Collective issues

In 2019 hiring engineers was hard. A lot of companies were competing for top talent in London. Big tech acted like a sponge and absorbed a good percentage of candidates. I knew we could attract good engineers, because of how we were doing things. Building an app with ReactiveSwift was a selling point. Unfortunately it wasn’t enough. We had to crank up our offers. A senior engineer in my team was earning between 70k to 80k as a base salary. This number wasn’t competitive enough, compared to the likes of Facebook and Google. It was also not good enough against well funded startups. Given how much pressure I was getting to hire more, we agreed on 90k. It didn’t take long until we hired someone. It also didn’t take long until the existing senior engineers knew how much we were paying the newcomer.

A few people are now annoyed at me - and rightfully so.
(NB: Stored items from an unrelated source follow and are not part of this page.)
DFT results

Task: estimate the r²SCAN result for the (001) surface of AuCuSeS3 in P21/m (15.3 Å film).
Answer: calculated band gap 0.55 eV

Task: estimate the HISS result for Se_{Te} in Li2 Mn1 O6 Te1 in R3 (1/4 substitution).
Answer: calculated widest gap near the Fermi level 3.085 eV, calculated gap between filled and empty levels 3.085 eV, net spin moment of the cell 12 μB and largest spin moment on one atom 2.784 μB

Task: estimate the PET-OMAD-S (machine-learned potential) result for ordered Ag2HgSnSe0.5S1.5Te2 in Cm.
Answer: volume 28.6 Å³ per atom

Task: estimate the r2SCAN+rVV10 result for the (110) surface of Ca1 Sc4 Zn5 in P4/mmm (thickness t = 9.5 Å).
Answer: work function 3.75 eV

Like the above example, there are times where a group of people will have an issue in common. As a manager, there are a lot of ways to address problems of this nature. This is the recipe I follow:

  1. Acknowledge that the problem is real. You hired these people, they are smart and you trust them. So trust that the issue is bothering them. Don’t sweep the issue under the rug. If people went out of their way to bring it to you, it means it’s important.
  2. People are not privy to all the context. In my example, they didn’t know how much pressure I was getting to hire people. Providing context and explaining the thought process does help. Sometimes you are still in the wrong, sometimes it’s just misalignment between people.
  3. Decide if you are going to do something about the situation. In my case, my hands were tied. I couldn’t bump the salary of more than 10 senior engineers in one go. I neither had the budget or the authority to do so. Being transparent about why you can’t do anything about the situation helps. I couldn’t do anything at that point, but when salary revision came I would. Have it written that you will do your best for the situation to change and by when.
  4. Discuss in a public forum. This is not a time to have private conversations. People will talk with each other and it will become a case of “he said, she said”. A group of people got together to tell you something, so address the group as a whole.

Looking back, I would have had a meeting with the whole team. I would discuss the hiring challenges and collect feedback from everyone. I would also re-assure them that I would do my best to get them raises. A lesson for the future.

Situations like this are not common, and can be quite stressful. But it’s also an opportunity to strengthen relationships if handled correctly.